### How to complete this task
Only the lines below starting at the one that contains "1. CoPd₃Se₂Te₂ (P3m1, no." and ending at the one that contains "8. ordered Cd₀.₅Zn₀.₅Te" are to be reproduced, exactly and with both ends kept.

Stored data entries:
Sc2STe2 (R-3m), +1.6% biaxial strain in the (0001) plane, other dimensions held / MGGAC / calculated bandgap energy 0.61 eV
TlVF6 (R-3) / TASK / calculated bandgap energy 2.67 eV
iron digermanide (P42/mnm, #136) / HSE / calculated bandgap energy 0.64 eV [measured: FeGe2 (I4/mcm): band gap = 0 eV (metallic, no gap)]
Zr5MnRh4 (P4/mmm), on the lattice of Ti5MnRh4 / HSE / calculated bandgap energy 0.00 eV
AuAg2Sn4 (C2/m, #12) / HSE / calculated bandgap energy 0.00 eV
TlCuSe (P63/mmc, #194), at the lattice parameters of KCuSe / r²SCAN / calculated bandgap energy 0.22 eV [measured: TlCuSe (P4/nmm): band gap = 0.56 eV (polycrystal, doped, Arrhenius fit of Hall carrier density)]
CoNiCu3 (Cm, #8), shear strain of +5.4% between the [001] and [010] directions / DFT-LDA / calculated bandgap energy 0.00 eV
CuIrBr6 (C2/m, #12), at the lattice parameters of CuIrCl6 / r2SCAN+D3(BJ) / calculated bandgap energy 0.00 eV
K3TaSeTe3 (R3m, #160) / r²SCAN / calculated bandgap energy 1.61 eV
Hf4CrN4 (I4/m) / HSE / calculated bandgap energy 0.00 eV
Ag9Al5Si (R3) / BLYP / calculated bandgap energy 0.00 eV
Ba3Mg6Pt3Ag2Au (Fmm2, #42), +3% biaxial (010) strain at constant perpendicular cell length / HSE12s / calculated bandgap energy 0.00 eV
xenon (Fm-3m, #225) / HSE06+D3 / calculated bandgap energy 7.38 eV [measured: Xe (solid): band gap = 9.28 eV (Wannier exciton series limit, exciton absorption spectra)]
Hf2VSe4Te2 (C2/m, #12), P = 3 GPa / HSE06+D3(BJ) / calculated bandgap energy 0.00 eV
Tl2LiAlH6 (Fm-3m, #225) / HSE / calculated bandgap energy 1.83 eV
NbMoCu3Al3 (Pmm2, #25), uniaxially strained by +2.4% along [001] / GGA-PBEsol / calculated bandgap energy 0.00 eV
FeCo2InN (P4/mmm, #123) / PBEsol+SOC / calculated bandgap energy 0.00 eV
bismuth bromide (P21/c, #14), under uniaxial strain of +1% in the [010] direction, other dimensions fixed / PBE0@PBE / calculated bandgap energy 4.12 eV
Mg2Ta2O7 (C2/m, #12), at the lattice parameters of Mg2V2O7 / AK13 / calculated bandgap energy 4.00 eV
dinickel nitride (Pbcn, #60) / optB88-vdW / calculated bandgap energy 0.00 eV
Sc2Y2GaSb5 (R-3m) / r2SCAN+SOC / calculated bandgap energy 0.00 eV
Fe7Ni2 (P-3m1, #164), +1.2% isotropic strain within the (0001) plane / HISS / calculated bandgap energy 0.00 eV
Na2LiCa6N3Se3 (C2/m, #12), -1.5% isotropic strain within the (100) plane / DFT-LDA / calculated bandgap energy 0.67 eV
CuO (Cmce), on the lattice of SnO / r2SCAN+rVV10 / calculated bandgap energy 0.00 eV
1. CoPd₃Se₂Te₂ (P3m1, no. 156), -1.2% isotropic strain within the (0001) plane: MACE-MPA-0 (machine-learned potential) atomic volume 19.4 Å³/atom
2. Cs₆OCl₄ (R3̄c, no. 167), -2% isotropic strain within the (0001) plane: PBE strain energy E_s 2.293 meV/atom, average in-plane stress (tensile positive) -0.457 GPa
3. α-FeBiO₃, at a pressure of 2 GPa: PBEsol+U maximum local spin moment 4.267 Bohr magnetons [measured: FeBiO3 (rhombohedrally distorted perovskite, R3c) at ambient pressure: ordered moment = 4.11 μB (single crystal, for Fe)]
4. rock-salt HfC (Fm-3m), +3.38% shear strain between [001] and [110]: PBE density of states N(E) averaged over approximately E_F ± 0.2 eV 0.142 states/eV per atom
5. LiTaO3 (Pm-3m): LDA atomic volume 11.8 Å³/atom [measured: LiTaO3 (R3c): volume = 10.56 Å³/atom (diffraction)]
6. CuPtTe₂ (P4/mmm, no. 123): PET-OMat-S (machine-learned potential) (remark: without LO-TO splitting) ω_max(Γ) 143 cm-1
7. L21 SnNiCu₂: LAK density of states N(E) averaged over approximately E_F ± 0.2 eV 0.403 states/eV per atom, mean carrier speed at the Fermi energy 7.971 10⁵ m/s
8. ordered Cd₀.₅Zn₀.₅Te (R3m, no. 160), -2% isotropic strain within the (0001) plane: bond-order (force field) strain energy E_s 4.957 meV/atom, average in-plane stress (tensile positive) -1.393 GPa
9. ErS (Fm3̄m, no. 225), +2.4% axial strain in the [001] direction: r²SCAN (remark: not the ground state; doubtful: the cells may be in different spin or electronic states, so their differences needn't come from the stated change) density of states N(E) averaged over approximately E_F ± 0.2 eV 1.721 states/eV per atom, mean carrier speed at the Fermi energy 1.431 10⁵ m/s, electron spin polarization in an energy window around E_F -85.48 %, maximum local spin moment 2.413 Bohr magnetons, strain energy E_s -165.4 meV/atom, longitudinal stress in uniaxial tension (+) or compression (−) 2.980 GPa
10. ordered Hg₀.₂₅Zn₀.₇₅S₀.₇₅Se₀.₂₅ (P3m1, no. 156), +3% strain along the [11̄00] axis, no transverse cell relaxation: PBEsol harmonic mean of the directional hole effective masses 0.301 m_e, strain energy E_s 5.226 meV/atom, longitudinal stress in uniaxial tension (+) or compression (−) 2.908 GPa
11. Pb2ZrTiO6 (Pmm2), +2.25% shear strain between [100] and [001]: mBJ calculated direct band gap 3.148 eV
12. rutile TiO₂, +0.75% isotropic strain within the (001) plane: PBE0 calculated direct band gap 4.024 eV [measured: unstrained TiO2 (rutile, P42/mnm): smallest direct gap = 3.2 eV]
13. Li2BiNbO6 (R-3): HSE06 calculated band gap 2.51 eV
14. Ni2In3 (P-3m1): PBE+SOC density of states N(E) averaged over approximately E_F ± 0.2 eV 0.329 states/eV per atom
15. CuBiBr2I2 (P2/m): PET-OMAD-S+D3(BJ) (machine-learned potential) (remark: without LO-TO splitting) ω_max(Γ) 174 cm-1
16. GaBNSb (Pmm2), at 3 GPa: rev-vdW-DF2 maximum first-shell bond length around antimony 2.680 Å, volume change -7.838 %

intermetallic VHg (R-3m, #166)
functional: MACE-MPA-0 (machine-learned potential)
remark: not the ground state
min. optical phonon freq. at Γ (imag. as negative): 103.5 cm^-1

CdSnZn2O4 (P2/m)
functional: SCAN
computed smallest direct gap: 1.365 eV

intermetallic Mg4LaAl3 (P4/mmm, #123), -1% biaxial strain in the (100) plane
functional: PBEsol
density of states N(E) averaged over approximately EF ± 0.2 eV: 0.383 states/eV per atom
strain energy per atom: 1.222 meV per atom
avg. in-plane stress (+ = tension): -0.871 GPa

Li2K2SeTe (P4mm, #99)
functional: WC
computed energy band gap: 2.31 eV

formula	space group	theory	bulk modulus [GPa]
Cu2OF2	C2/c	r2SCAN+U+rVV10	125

---

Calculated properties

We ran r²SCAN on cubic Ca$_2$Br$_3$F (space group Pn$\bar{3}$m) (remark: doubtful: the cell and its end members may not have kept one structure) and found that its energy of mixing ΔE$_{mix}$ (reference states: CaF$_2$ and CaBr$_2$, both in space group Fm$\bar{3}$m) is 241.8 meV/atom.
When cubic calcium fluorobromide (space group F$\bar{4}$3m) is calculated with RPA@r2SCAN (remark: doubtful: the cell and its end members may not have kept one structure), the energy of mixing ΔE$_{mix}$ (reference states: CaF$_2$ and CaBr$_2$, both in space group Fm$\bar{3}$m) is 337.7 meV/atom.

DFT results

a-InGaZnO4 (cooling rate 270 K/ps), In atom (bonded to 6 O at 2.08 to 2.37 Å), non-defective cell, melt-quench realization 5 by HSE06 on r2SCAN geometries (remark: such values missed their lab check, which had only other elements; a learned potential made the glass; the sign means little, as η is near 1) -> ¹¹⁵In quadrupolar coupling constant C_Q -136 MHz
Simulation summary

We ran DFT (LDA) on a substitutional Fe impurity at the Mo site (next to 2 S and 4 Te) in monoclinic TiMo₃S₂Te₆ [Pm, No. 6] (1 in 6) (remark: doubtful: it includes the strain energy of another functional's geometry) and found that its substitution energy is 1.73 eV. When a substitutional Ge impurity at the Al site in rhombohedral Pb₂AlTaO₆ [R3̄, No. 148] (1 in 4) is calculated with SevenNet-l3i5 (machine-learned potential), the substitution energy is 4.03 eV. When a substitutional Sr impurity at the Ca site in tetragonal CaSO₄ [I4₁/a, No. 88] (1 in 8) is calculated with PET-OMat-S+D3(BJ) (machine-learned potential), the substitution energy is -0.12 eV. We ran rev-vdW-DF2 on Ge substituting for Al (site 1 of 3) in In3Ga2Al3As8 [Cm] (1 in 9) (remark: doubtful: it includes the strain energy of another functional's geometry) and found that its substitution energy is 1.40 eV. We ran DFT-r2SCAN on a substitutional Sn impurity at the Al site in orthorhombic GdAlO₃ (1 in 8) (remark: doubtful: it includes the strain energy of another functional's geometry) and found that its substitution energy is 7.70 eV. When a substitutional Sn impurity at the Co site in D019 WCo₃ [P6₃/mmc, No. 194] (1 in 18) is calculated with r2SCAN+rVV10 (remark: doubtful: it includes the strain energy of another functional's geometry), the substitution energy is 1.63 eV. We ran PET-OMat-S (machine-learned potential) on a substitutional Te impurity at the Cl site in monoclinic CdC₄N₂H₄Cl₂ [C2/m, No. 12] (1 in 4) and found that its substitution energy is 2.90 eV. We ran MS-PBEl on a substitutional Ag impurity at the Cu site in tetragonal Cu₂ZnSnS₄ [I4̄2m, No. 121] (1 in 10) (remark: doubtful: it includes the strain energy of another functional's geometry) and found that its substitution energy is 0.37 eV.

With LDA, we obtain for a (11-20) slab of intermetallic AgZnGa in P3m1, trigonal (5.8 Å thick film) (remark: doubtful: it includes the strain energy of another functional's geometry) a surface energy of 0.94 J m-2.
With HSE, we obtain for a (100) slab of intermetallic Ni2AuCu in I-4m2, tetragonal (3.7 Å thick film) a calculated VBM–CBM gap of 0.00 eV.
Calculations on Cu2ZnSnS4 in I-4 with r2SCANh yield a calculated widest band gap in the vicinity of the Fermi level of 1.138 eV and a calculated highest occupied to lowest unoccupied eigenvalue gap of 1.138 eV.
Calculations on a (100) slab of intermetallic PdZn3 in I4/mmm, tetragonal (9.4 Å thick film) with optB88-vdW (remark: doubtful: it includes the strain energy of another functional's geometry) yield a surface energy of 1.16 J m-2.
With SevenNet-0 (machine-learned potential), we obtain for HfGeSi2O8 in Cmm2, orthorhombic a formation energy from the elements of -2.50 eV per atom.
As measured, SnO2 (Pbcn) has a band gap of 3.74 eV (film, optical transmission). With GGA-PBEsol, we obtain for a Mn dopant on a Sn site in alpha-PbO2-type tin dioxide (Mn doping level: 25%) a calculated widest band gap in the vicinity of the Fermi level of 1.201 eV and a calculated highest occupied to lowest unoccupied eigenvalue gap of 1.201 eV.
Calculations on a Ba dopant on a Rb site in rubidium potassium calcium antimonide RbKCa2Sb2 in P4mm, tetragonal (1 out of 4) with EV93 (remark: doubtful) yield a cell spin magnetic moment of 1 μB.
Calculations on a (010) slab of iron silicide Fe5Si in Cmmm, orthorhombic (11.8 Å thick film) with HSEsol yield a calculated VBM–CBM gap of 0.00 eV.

### Response
1. CoPd₃Se₂Te₂ (P3m1, no. 156), -1.2% isotropic strain within the (0001) plane: MACE-MPA-0 (machine-learned potential) atomic volume 19.4 Å³/atom
2. Cs₆OCl₄ (R3̄c, no. 167), -2% isotropic strain within the (0001) plane: PBE strain energy E_s 2.293 meV/atom, average in-plane stress (tensile positive) -0.457 GPa
3. α-FeBiO₃, at a pressure of 2 GPa: PBEsol+U maximum local spin moment 4.267 Bohr magnetons [measured: FeBiO3 (rhombohedrally distorted perovskite, R3c) at ambient pressure: ordered moment = 4.11 μB (single crystal, for Fe)]
4. rock-salt HfC (Fm-3m), +3.38% shear strain between [001] and [110]: PBE density of states N(E) averaged over approximately E_F ± 0.2 eV 0.142 states/eV per atom
5. LiTaO3 (Pm-3m): LDA atomic volume 11.8 Å³/atom [measured: LiTaO3 (R3c): volume = 10.56 Å³/atom (diffraction)]
6. CuPtTe₂ (P4/mmm, no. 123): PET-OMat-S (machine-learned potential) (remark: without LO-TO splitting) ω_max(Γ) 143 cm-1
7. L21 SnNiCu₂: LAK density of states N(E) averaged over approximately E_F ± 0.2 eV 0.403 states/eV per atom, mean carrier speed at the Fermi energy 7.971 10⁵ m/s
8. ordered Cd₀.₅Zn₀.₅Te (R3m, no. 160), -2% isotropic strain within the (0001) plane: bond-order (force field) strain energy E_s 4.957 meV/atom, average in-plane stress (tensile positive) -1.393 GPa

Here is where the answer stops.